[c-nsp] cisco nat breaks sonicwall

Adam Greene maillist at webjogger.net
Fri Feb 18 11:36:57 EST 2011


Thanks, Peter, that's exactly what I needed to know. We will be testing 
on Monday, and I will post results here.

Thanks again,
Adam

On 2/17/2011 10:33 AM, Peter Rathlev wrote:
> On Thu, 2011-02-17 at 10:00 -0500, Adam Greene wrote:
>> Thanks for your advice. We have "ip mtu 1404" on all interfaces, but I
>> suspect that is not sufficient. I will look into "ip tcp adjust-mss
>> 1360" to understand what it does (besides specifying a lower MTU) that
>> "ip mtu" does not, and try it out.
> The command "ip mtu N" instructs the device to not send packets bigger
> than N bytes out this interface. (You might prefer "mtu N" instead, but
> that's another discussion.)
>
> If the client set the DF (Don't Fragment) bit in the packet, the router
> avoids fragmenting the packet and instead drops it and sends an ICMP
> "freagmentation needed" (type 3 code 4) packet back to the client.
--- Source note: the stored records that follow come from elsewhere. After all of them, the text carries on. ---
{"compound": "AlGeNi", "space_group": "F-43m", "system": "+1.6% uniaxial deformation along [110]", "method": "HSEsol", "calculated band gap [eV]": 0.00}
{"compound": "Al2N4ScY", "space_group": "P2/m", "system": "+2.4% (001) biaxial strain", "method": "r²SCAN", "energy relative to the unstrained cell [meV/atom]": 18.80, "mean in-plane stress, positive in tension [GPa]": 11.60}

Calculated properties

compound & space group & system & expt. & method & volume per atom [Å3/atom] \\
\hline
AlAg₂Y & No. 225 & - & - & PET-OMAD-S (machine-learned potential) & 19 \\
In & I4/mmm & at 1 GPa & In (I4/mmm) at ambient pressure: volume 25.49 Å³/atom (diffraction) & r²SCAN+rVV10 & 25 \\
CsCl-type RuTi & - & - & volume 14.42 Å³/atom (diffraction) & DFT (PBE) & 15 \\
c-boron nitride & - & - & volume 5.91 Å³/atom (diffraction) & rSCAN & 6 \\
rock-salt sodium chloride & - & at a pressure of 6 GPa & NaCl (Fm-3m) at ambient pressure: volume 22.43 Å³/atom (diffraction) & DFT (PBEsol) & 19 \\
fergusonite lanthanum niobate & No. 15 & - & volume 13.95 Å³/atom (diffraction) & DFT (PBEsol) & 14 \\
NaCl-type strontium selenide & - & biaxial ε_∥ = +3%, (001) plane & unstrained SrSe (Fm-3m): volume 30.23 Å³/atom (diffraction) & WC & 31 \\
W₃Mo & No. 225 & - & - & DFT (PBEsol) & 16 \\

crystal  symmetry  functional  remark  result
InTe  R-3m  r2SCAN+rVV10  -  calculated Eg (monolayer) 1.92 eV; calculated minimum vertical band gap of the free-standing layer 1.96 eV; calculated single-layer band gap including spin-orbit interaction 1.79 eV
HfSe3  P21/m  HSE  -  calculated Eg (monolayer) 1.19 eV
GeP  P-3m1  HSE  -  calculated Eg (monolayer) 1.39 eV
HoSI  Pmmn  HSE  4f levels left out  calculated Eg (monolayer) 3.68 eV
Nb3TeI4Cl3  P3m1  r2SCAN+rVV10  -  calculated Eg (monolayer) 1.04 eV; calculated single-layer band gap including spin-orbit interaction 1.01 eV
GaPtTe4  C2/m  r2SCAN+rVV10  -  calculated Eg (monolayer) 0.00 eV
IrCoCa2  R3m  r2SCAN+rVV10  -  calculated Eg (monolayer) 0.00 eV
ZrSiTe  P4/nmm  r2SCAN+rVV10  -  calculated Eg (monolayer) 0.00 eV
C14H24N6Rb2  P-1  HSE  -  calculated Eg (monolayer) 1.44 eV
FeMn3Cl8  C2/m  HSE  -  calculated Eg (monolayer) 3.63 eV
La4ON2  R-3m  r2SCAN+rVV10  -  calculated Eg (monolayer) 0.00 eV
UHBrCl  R3m  HSE  -  calculated Eg (monolayer) 2.46 eV
C4H4CdCl2N6  C2/c  HSE  -  calculated Eg (monolayer) 5.51 eV
Pd2Se3  Cmcm  HSE  -  calculated Eg (monolayer) 1.31 eV
LiNH3At  P21  HSE  -  calculated Eg (monolayer) 4.28 eV
CuSe2Br  P21/c  HSE  -  calculated Eg (monolayer) 1.80 eV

DFT results

## Cs3CmF6 in P21/c, #14
r2SCAN meta-GGA results
theoretical minimum direct energy gap: 4.15 eV

## Ca2TiVO6 in C2/m, #12
r2SCAN+U results
theoretical minimum direct energy gap: 0.78 eV

## CsLaSnBr6 in P312, #149
HSE06 hybrid DFT results
theoretical minimum direct energy gap: 4.10 eV
theoretical electronic band gap Eg with SOC included: 3.90 eV
theoretical smallest direct gap including spin–orbit coupling (SOC): 3.90 eV

## Cs2CuPuBr6 in C2/m
r2SCAN+U results
theoretical minimum direct energy gap: 1.57 eV
theoretical electronic band gap Eg with SOC included: 1.59 eV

First-principles data

LiCu$_{3}$Ti$_{2}$O$_{6}$ in C2/m, monoclinic
functional: vdW-DF-cx
volume: 11 Å^3/atom

Hf$_{4}$C$_{3}$Sb$_{2}$ in P$\bar{3}$m1, trigonal, treated as non-magnetic
functional: r2SCAN
volume: 18 Å^3/atom

SrAlSnN$_{3}$ in Pmc2$_{1}$, orthorhombic
functional: HSE06
volume: 15 Å^3/atom

BiZnNbO6 in P-421m
functional: r2SCAN
volume: 12 Å^3/atom

Ba$_{8}$Ga$_{3}$ in C2/m, monoclinic
functional: r²SCAN+rVV10
volume: 42 Å^3/atom

In$_{8}$Ge$_{7}$O$_{24}$(CO$_{4}$) in P1, triclinic
functional: revTPSS
volume: 13 Å^3/atom

Mg$_{3}$Pd$_{2}$Te$_{7}$ in P$\bar{3}$m1, trigonal
functional: r²SCAN+rVV10
volume: 25 Å^3/atom

CaZrN$_{2}$ in C2/c, monoclinic
functional: r2SCAN
volume: 13 Å^3/atom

First-principles data

compound  symmetry  system  theory  remark  formation energy E_f [eV]
ZrCu₆Ga₆  No. 12  neutral copper-on-gallium antisite (CuGa) (site 3 of 3), 26-atom cell, from the pure elements  SOGGA  doubtful: it includes the strain energy of another functional's geometry  0.61
ScHf₂Pt₉  No. 123  neutral missing hafnium atom (VHf), 24-atom cell, from the pure elements  HSE  doubtful: it includes the strain energy of another functional's geometry  6.31
Ta₂W₂SSe₇  No. 6  neutral copper at an interstitial site (Cuᵢ), 24-atom cell, from the pure elements  rVV10  -  0.07
Rb₂NiF₄  No. 139  neutral missing nickel atom (VNi), 28-atom cell, from the pure elements  r²SCAN  -  4.42
HfPt₂S₃Se₃  No. 156  neutral missing sulfur atom (VS) (site 1 of 3), 36-atom cell, from the pure elements  LDA  doubtful: it includes the strain energy of another functional's geometry  2.46
Ca₂Ir₄Ga₃Sn  No. 115  neutral gallium self-interstitial (Gaᵢ), 30-atom cell, from the pure elements  PET-MAD-S 1.6 (machine-learned potential)  -  0.57
MgZn₅Se₂Te₄  No. 156  neutral missing zinc atom (VZn) (site 2 of 5), 36-atom cell, from the pure elements  LDA  doubtful: it includes the strain energy of another functional's geometry  1.97
Mo2SSe2Te  P3m1  neutral Te vacancy, 24-atom cell, from the pure elements  HSE  doubtful: it includes the strain energy of another functional's geometry  2.07
CaAg₆Al₆  No. 12  neutral calcium-on-silver antisite (CaAg) (site 1 of 3), 26-atom cell, from the pure elements  r²SCAN  -  -1.05
Ni₂Cu₇  No. 189  neutral copper-on-nickel antisite (CuNi), 27-atom cell, Ni-rich  GGA-PBEsol  -  -0.22
double perovskite Ca₂FeOsO₆  -  neutral calcium-on-iron antisite (CaFe), 40-atom cell, from the pure elements  GGA-PBEsol  doubtful: the cells may be in different spin or electronic states, so their differences needn't come from the stated change  -2.11
YNb2Fe2  I4/mmm  neutral N interstitial, 25-atom cell, from the pure elements  r²SCAN  -  -1.60
Mg₂Cd₄SeTe₅  No. 25  neutral missing cadmium atom (VCd) (site 3 of 4), 24-atom cell, from the pure elements  HSE  doubtful: it includes the strain energy of another functional's geometry  3.88
Hf4Nb2TiC7  Imm2  neutral C vacancy (site 6 of 7), 28-atom cell, from the pure elements  SG4  doubtful: it includes the strain energy of another functional's geometry  0.63
Sc₆AlSn  No. 123  neutral aluminum-on-scandium antisite (AlSc) (next to 8 Sc and 4 Sn), 32-atom cell, from the pure elements  SevenNet-0 (machine-learned potential)  -  -0.32
Ti2TaFe  P4/mmm  neutral C interstitial, 32-atom cell, from the pure elements  GGA-PBEsol  -  -1.53
Pb₅S₂SeTe₂  No. 12  neutral selenium-on-lead antisite (SePb) (next to 2 S, 1 Se and 3 Te), 30-atom cell, from the pure elements  HSE  doubtful  1.95
CaC₄O₄  No. 141  neutral missing oxygen atom (VO), 36-atom cell, from the pure elements  vdW-DF  doubtful: it includes the strain energy of another functional's geometry  3.98
Zr₃AuC  No. 63  neutral gold-on-zirconium antisite (AuZr) (14-fold site), 30-atom cell, from the pure elements  SG4  doubtful: it includes the strain energy of another functional's geometry  2.29
Au₅Ag  No. 38  neutral boron at an interstitial site (Bᵢ), 36-atom cell, Ag-rich  PET-OMat-S (machine-learned potential)  -  1.30
ordered Sr₀.₂Ca₀.₈S  No. 12  neutral missing sulfur atom (VS) (next to 5 Ca and 1 Sr), 30-atom cell, from the pure elements  GGA-PBEsol  -  4.86
Mo3Ge4Si2  C2/m  neutral Ge vacancy (next to 3 Ge, 5 Mo and 2 Si), 27-atom cell, from the pure elements  PET-MAD-S 1.6 (machine-learned potential)  -  1.38
TbFe₄Al₈  No. 139  neutral aluminum-on-iron antisite (AlFe), 26-atom cell, from the pure elements  MACE-MPA-0 (machine-learned potential)  -  0.54
ScSeCl  -  neutral chlorine-on-selenium antisite (ClSe) in a sheet, 36-atom cell, from the pure elements  GGA-PBEsol  -  -0.29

Sc₂RuCu (#225) | r2SCAN meta-GGA | magnetic moment 0.00 μB per atom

Computed values

| Crystal | Space group | Case | expt. | Method | Remark | Highest zone-center phonon frequency [cm-1] |
|---|---|---|---|---|---|---|
| SrO4Br2 | Ccce | in the SrO4Cl2 lattice | - | PET-OMAD-S+D3(BJ) (machine-learned potential) | without LO-TO splitting | 756 |
| ordered Cs0.5Rb1.5S | P-4m2 | - | - | DFT (r2SCAN) | without LO-TO splitting | 179 |
| Ir2Ru | Immm | - | - | DFT-PBEsol | without LO-TO splitting | 179 |
| AlB2-type CaSi2 | - | under 10 GPa | CaSi2 (layered Zintl phase, R-3m) at ambient pressure: highest zone-centre phonon = 415 cm⁻¹ (powder, Raman spectroscopy) | DFT (r2SCAN) | without LO-TO splitting | 487 |
| HfSnPtSe6 | Cm | - | - | r2SCAN+D3(BJ) | without LO-TO splitting | 244 |
| ordered Mg0.5Zn0.5Se | P3m1 | - | - | PET-OMAD-S (machine-learned potential) | without LO-TO splitting | 288 |
| LaYRu4 | F-43m | - | - | SevenNet-0 (machine-learned potential) | without LO-TO splitting | 160 |
| Al5As2Sb3 | R-3m | -2% biaxial strain in the (11-20) plane | - | PET-OMAD-S (machine-learned potential) | without LO-TO splitting | 286 |
| ordered Ag2Te0.5Se0.5 | P4mm | - | - | DFT (LDA) | without LO-TO splitting | 233 |
| GaAs | P4_2/mnm | +3.6% biaxial strain parallel to (001), zero out-of-plane strain | unstrained GaAs (F-43m): highest zone-centre phonon = 268.2 cm⁻¹ (far-infrared ellipsometry) | DFT (LDA) | without LO-TO splitting | 263 |
| Ti2Se | P6_3/mmc | -3.6% biaxial strain parallel to (0001), zero out-of-plane strain | - | SevenNet-l3i5 (machine-learned potential) | without LO-TO splitting | 346 |
| rhombohedral perovskite LaCuO3 | - | uniaxial ε_[11-20] = +2.4%, ε⊥ = 0 | - | MACE-MPA-0 (machine-learned potential) | without LO-TO splitting | 484 |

DFT results

LDA run on orthorhombic HfFeB₄ (Cmmm), point defect Ga_B (site 2 of 3), 1/16 substitution finished: density of states N(E) averaged over approximately E_F ± 0.4 eV = 0.382 states/eV per atom
HSE03 run on (010) monoclinic MgLu₂TiO₆ surface (P2₁/c), 5.5-Å-thick slab finished: computed lowest direct bandgap = 4.419 eV
HISS run on cubic Ti₃Zn₃N (Fd-3m), point defect S_N, 1/4 substitution finished: density of states N(E) averaged over approximately E_F ± 0.4 eV = 0.469 states/eV per atom
r²SCAN run on tetragonal RhAl₃ (P4₂/mnm) finished: density of states N(E) averaged over approximately E_F ± 0.4 eV = 0.203 states/eV per atom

DFT results

r²SCAN+rVV10 run on AgAl2PdTa2 [C2/m, No. 12], on the lattice of Ta2CuPdAl2 finished: D(E) averaged from about 0.2 eV below to about 0.2 eV above E_F = 0.550 states/eV per atom
r²SCAN+SOC run on GeSiSn3 [R3m, No. 160] (remark: doubtful: it includes the strain energy of another functional's geometry) finished: E_f = 0.1 eV per atom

{"compound": "low-density amorphous structure of InGaZnO4 at 4.75 grams per cubic centimetre", "system": "Zn atom (neighbours O at 1.91, 1.92 and 1.95 Å; H at 1.77 Å; nearest metal Zn at 2.90 Å; 1.69 Å from the defect) at an O vacancy holding one H (charge -1; as H on metal; the missing O was bonded to 1 In and 3 Zn; nearest metals Zn at 1.7 Å, In at 2.0 Å, Zn at 2.3 Å, Zn at 3.1 Å and Zn at 3.2 Å)", "method": "r²SCAN", "remark": "such values missed their lab check; a learned potential made the glass; it may ionize in a larger cell; metals trap two of the electrons, and in HSE06 such forms are almost never as stable as charge +1", "⁶⁷Zn quadrupole coupling C_Q (eQV_zz/h) [MHz]": 22.0, "electric field gradient asymmetry parameter": 0.37}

Simulation summary

InGa4As4Sb [R3m]; PBEsol; formation enthalpy -0.22 eV/atom
ordered Sn0.25Si0.75 [Fmm2, #42]; PBEsol; formation enthalpy 0.19 eV/atom
LiAl5O8 [Pmna]; RPBE (remark: doubtful: it includes the strain energy of another functional's geometry); formation enthalpy -2.74 eV/atom
GeSi2N4 [R3m, #160]; PET-OMat-S (machine-learned potential); formation enthalpy -0.66 eV/atom
CuPt-ordered GaAlAs2 [R3m]; revPBE+D3(BJ) (remark: doubtful: it includes the strain energy of another functional's geometry); formation enthalpy -0.32 eV/atom
HfTiV2O8 [C222]; PBE (remark: doubtful: it includes the strain energy of another functional's geometry); formation enthalpy -2.83 eV/atom
LiNbO3-type lithium tantalate; PBE (remark: doubtful: it includes the strain energy of another functional's geometry); formation enthalpy -2.68 eV/atom [measured: formation enthalpy -1416 kJ/mol (rhombohedral, powder, 298 K, oxide melt solution calorimetry with thermochemical cycle)]
Mo3S4Se2 [Cm, #8]; PET-OMAD-S+D3(BJ) (machine-learned potential); formation enthalpy -0.96 eV/atom
Y2ScAl3N6 [C2/m, #12]; LDA; formation enthalpy -1.66 eV/atom
BaGa3Sn2 [P-3m1]; PBEsol; formation enthalpy -0.34 eV/atom
MgCdSe2 [P3m1]; PET-MAD-S 1.6 (machine-learned potential); formation enthalpy -1.12 eV/atom
Al5GaP3As3 [P31m]; PBE; formation enthalpy -0.52 eV/atom
PbGeO2 [Pc, #7], ultrathin sheet, number of layers: 1; rev-vdW-DF2; formation enthalpy -1.28 eV/atom
Pt4Ni3PdSi8 [Pm, #6]; PBEsol; formation enthalpy -0.67 eV/atom
orthorhombic palladium disulfide, ultrathin sheet, number of layers: 1; r2SCAN+rVV10; formation enthalpy -0.29 eV/atom
ordered CrBr2.5Cl0.5, ultrathin sheet; PBE (remark: doubtful: it includes the strain energy of another functional's geometry); formation enthalpy -0.96 eV/atom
DFT results

Crystal	Space group	Functional	Longitudinal speed of sound [km/s]	Transverse speed of sound [km/s]	Debye temperature [K]	expt.
CaFe4Sb12	Im-3	DFT (LDA)	4.69	2.62	309	-
Mn3Sn	P63/mmc	RPBE	4.37	2.63	346	-
rhombohedral Ni₃TeO₆	R3	rev-vdW-DF2	6.56	3.39	516	-
Hf₂InC MAX phase	-	revPBE+D3	4.89	2.98	379	Debye temperature = 330 K (211 MAX phase, calorimetric)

| Crystal | Symmetry | System | Theory | Remark | Formation energy per atom [eV per atom] |
|---|---|---|---|---|---|
| SnPdTh | F4̄3m | - | DFT-PBEsol | - | -0.90 |
| BaAs₂ | P6/mmm | - | DFT-PBEsol | - | -0.79 |
| ordered Ba₀.₅Ca₀.₅TiO₃ | Pmm2 | - | DFT-PBEsol | - | -3.21 |
| Co₃ScC | Pm3̄m | - | SCAN | doubtful: it includes the strain energy of another functional's geometry | -0.19 |
| WTaN₂ | P4/mmm | - | MACE-MPA-0 (machine-learned potential) | - | -0.40 |
| ordered Hf₀.₈Zr₀.₂C | I4/mmm | - | PET-OMat-S (machine-learned potential) | - | -0.99 |
| Al₂CoRu | P4/mmm | - | DFT-PBE | doubtful: it includes the strain energy of another functional's geometry | -0.59 |
| ordered SnSSe₀.₅Te₀.₅ | - | two-dimensional (2D) nanosheet | PET-OMat-S (machine-learned potential) | doubtful: the cells may differ in a second way, such as a distortion that only some of them made, so their differences needn't come from the stated change | -0.25 |
| ordered In₀.₂₅Ga₀.₇₅P | P3m1 | - | MACE-MPA-0 (machine-learned potential) | - | -0.35 |
| CuBa₂H₆ | Cmce | - | DFT-PBEsol | - | -0.36 |
| VCu₄O₄ | I4̄ | - | DFT (LDA) | - | -1.24 |
| CdPbPSb | R3m | - | DFT-PBEsol | - | 0.21 |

In a
> perfect world this ICMP packet reaches that client, and the client
> respects the new MTU for this destination. This often doesn't work, not
> least because overzealous "security specialists" discard these ICMP
> packets.
>
> The command "ip tcp adjust-mss N" modifies TCP SYN packets so the TCP
> MSS is "clamped" to N bytes. Since the two end-points choose the lower
> of their two offered TCP MSS values (each end sends it's own TCP MSS
> proposal) they will now choose what the router says instead.
>
> Beware that adjusting MSS will not help non-TCP connections.